Liftoff of Ariane 5 rocket with James Webb Space Telescope aboard

WEB DESK

World’s largest and most powerful space telescope has been launched successfully into orbit to make breakthrough discoveries on the origins of the Universe and Earth-like planets beyond our solar system.

The James Webb Space Telescope, NASA’s premier space observatory of the next decade, launched in an Ariane rocket from the European Space Agency’s base in French Guiana on Christmas Day.

The Webb telescope will reach its destination in solar orbit some 1.5 million km from Earth – about four times farther away than the moon. And Webb’s special orbital path will keep it in constant alignment with the Earth as the planet and telescope circle the sun in tandem.

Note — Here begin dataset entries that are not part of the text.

Monoclinic Al6Te3Se5 from first principles

This crystal was built from In3Te4 (R-3m) by replacing 62.5% of the Te by Se in an ordered pattern, then replacing In by Al.

r2SCAN+D3(BJ): meta-GGA DFT (VASP), gave the structure
rev-vdW-DF2: plane-wave DFT (Quantum ESPRESSO), relaxed for itself
BEEF-vdW: plane-wave DFT (VASP), relaxed for itself

Computing times, on virtual CPUs of a shared Intel Xeon server
Method | k-points | One run
r2SCAN+D3(BJ) (VASP) | 7×4×2 | not given
r2SCAN+D3(BJ) (GPAW) | 7×4×2 | 2.6 min on 8 CPUs
rev-vdW-DF2 (Quantum ESPRESSO) | 7×4×2 | not given
BEEF-vdW (VASP) | 7×4×2 | not given
One run is the wall time to compute the 14-atom cell from scratch, at fixed geometry with those k-points, plus any analysis of its bands, orbitals and charges, which differs between methods.

An atom moved by 1.0 Å as the cell relaxed, so its bonds may not be those that it was built with. BEEF-vdW is a GGA with nonlocal correlation for dispersion forces, fitted with surface chemistry in mind. The density of states is a broadened average over interpolated bands, and can be 20% or more from the value at the Fermi level itself.

Monoclinic, Pm (No. 6), with a = 6.829 Å, b = 3.875 Å, c = 12.939 Å, β = 92.2°
Al 1a (0.919, 0, 0.9954), 1b (0.394, 1/2, 0.9948), 1b (0.068, 1/2, 0.7357), 1a (0.602, 0, 0.7214), 1b (0.073, 1/2, 0.2868), 1a (0.558, 0, 0.2829)
Se 1a (0.917, 0, 0.6386), 1a (0.240, 0, 0.3626), 1a (0.571, 0, 0.1029), 1b (0.073, 1/2, 0.1047), 1a (0.223, 0, 0.8880)
Te 1b (0.397, 1/2, 0.6265), 1b (0.740, 1/2, 0.3840), 1b (0.726, 1/2, 0.8756)

Property | Method and value
Formation energy (eV/atom) | r2SCAN+D3(BJ) gives −0.660, rev-vdW-DF2 gives −0.601, BEEF-vdW gives −0.549
Volume per atom (Å³) | r2SCAN+D3(BJ) gives 24.44, rev-vdW-DF2 gives 24.85, BEEF-vdW gives 26.16
Density of states within 0.4 eV of E_F (states/eV per atom) | r2SCAN+D3(BJ) gives 0.19, rev-vdW-DF2 gives 0.20, BEEF-vdW gives 0.21

It has no band gap in r2SCAN+D3(BJ).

Tetragonal Nd2HgGeO6 from first principles

This crystal was derived from Nd2HgSiO6 (P4/mmm; itself made from NdAlO3 by substitution) by replacing Si by Ge.

How was it computed?
PBEsol: plane-wave DFT (VASP), gave the structure
MACE-MPA-0: machine-learned potential, relaxed for itself

Computing times, on virtual CPUs of a shared server
Method | k-points | One run
PBEsol (VASP) | 9×9×4 | 4.8 min on 12 CPUs
MACE-MPA-0 | n/a | under 1 s on 1 CPU
One run is the wall time to compute the 10-atom cell from scratch, at fixed geometry with those k-points, plus any analysis of its bands, orbitals and charges, which differs between methods.

A machine-learned potential finds that this structure, once disturbed, distorts and gains at least 498 meV per atom. The density of states is a broadened average over interpolated bands, and can be 20% or more from the value at the Fermi level itself. PBEsol often misses the gap of magnetic compounds like this one. PBEsol: Without U the 4f levels lie too near the Fermi level. The spins were started parallel, and another order may lie lower.

Where are the atoms?
data_Nd2HgGeO6
_symmetry_space_group_name_H-M 'P4/mmm'
_symmetry_Int_Tables_number 123
_cell_length_a 4.003
_cell_length_b 4.003
_cell_length_c 8.207
_cell_angle_alpha 90
_cell_angle_beta 90
_cell_angle_gamma 90
loop_
_atom_site_label
_atom_site_fract_x
_atom_site_fract_y
_atom_site_fract_z
O1 0 0 0.2155
O2 0 0.5 0
O3 0 0.5 0.5
Ge1 0 0 0
Nd1 0.5 0.5 0.2394
Hg1 0 0 0.5

What does the calculation predict?
Property | Method and value
Formation energy (eV/atom) | PBEsol gives −1.904, MACE-MPA-0 gives −1.916
Spin moment per atom (μB) | PBEsol gives 0.67
Volume per atom (Å³) | PBEsol gives 13.15, MACE-MPA-0 gives 13.69
Density of states at E_F (states/eV per atom) | PBEsol gives 1.24

It has no band gap in PBEsol, and the states at the Fermi level are mainly Nd f.

What is known of its stability?
At 0 K, MACE-MPA-0 finds it unstable, with imaginary vibration at the zone centre (down to 283i cm⁻¹).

Computed properties of In5Sb3 (I4/mmm)

This crystal was derived from Bi (P21/m) by replacing Bi by In, then replacing 37.5% of the In by Sb in an ordered pattern.

Structure relaxed by PBE in a DFT program. Relaxed separately: the machine-learned potential PET-OMAD-S and r2SCAN.

Computing times, on virtual CPUs of a shared Intel Xeon (Granite Rapids) server
Method | k-points | One run
PBE | 7×7×7 | 89 s on 1 CPU
r2SCAN | 7×7×7 | 95 s on 1 CPU
PET-OMAD-S | n/a | under 1 s on 1 CPU
One run is the wall time to compute the 8-atom cell from scratch, at fixed geometry with those k-points, plus any analysis of its bands, orbitals and charges, which differs between methods.

A machine-learned potential finds that this structure, once disturbed, distorts and gains at least 71 meV per atom. The density of states is a broadened average over interpolated bands, and can be 20% or more from the value at the Fermi level itself. PBE: This metal's shear constants change too much with the k-mesh or smearing to give.

Property | PBE | PET-OMAD-S | r2SCAN
Formation energy (eV/atom) | 0.058 | 0.039 | n/a
Volume per atom (Å³) | 27.83 | 26.13 | 27.07
Bulk modulus (GPa) | 41 | 47 | 46
Density of states within 0.4 eV of E_F (states/eV per atom) | 0.51 | n/a | 0.45

It has no band gap in PBE, and the states at the Fermi level are mainly Sb p and In p.

A sample of this composition has been made, with a cell that fits I4/mcm (quoted by Wei et al., 2024).

At 0 K, PBE finds it unstable, with imaginary vibration at the zone centre (down to 50i cm⁻¹). In PBE it is unstable against its elements.

data_In5Sb3
_symmetry_space_group_name_H-M 'I4/mmm'
_symmetry_Int_Tables_number 139
_cell_length_a 8.172
_cell_length_b 8.172
_cell_length_c 6.668
_cell_angle_alpha 90
_cell_angle_beta 90
_cell_angle_gamma 90
loop_
_atom_site_label
_atom_site_fract_x
_atom_site_fract_y
_atom_site_fract_z
Sb1 0 0.5 0
In1 0.25 0.25 0.25
In2 0 0 0
Sb2 0 0 0.5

It will see farther into our origins, from the formation of stars and planets, to the birth of the first galaxies in the early Universe. It intends to show humans what the Universe looked like even closer to its birth nearly 14 billion years ago.

Webb, named after one of the architects of the Apollo Moon landings, is the successor to the Hubble telescope. Jointly built by NASA, the European Space Agency, and the Canadian Space Agency, the new observatory is, however, 100 times more powerful.

NASA Administrator Bill Nelson called Webb a time machine that will provide a better understanding of our universe and our place in it, who we are, what we are, the search that’s eternal. We are going to discover incredible things that we never imagined, Nelson said shortly after the launch.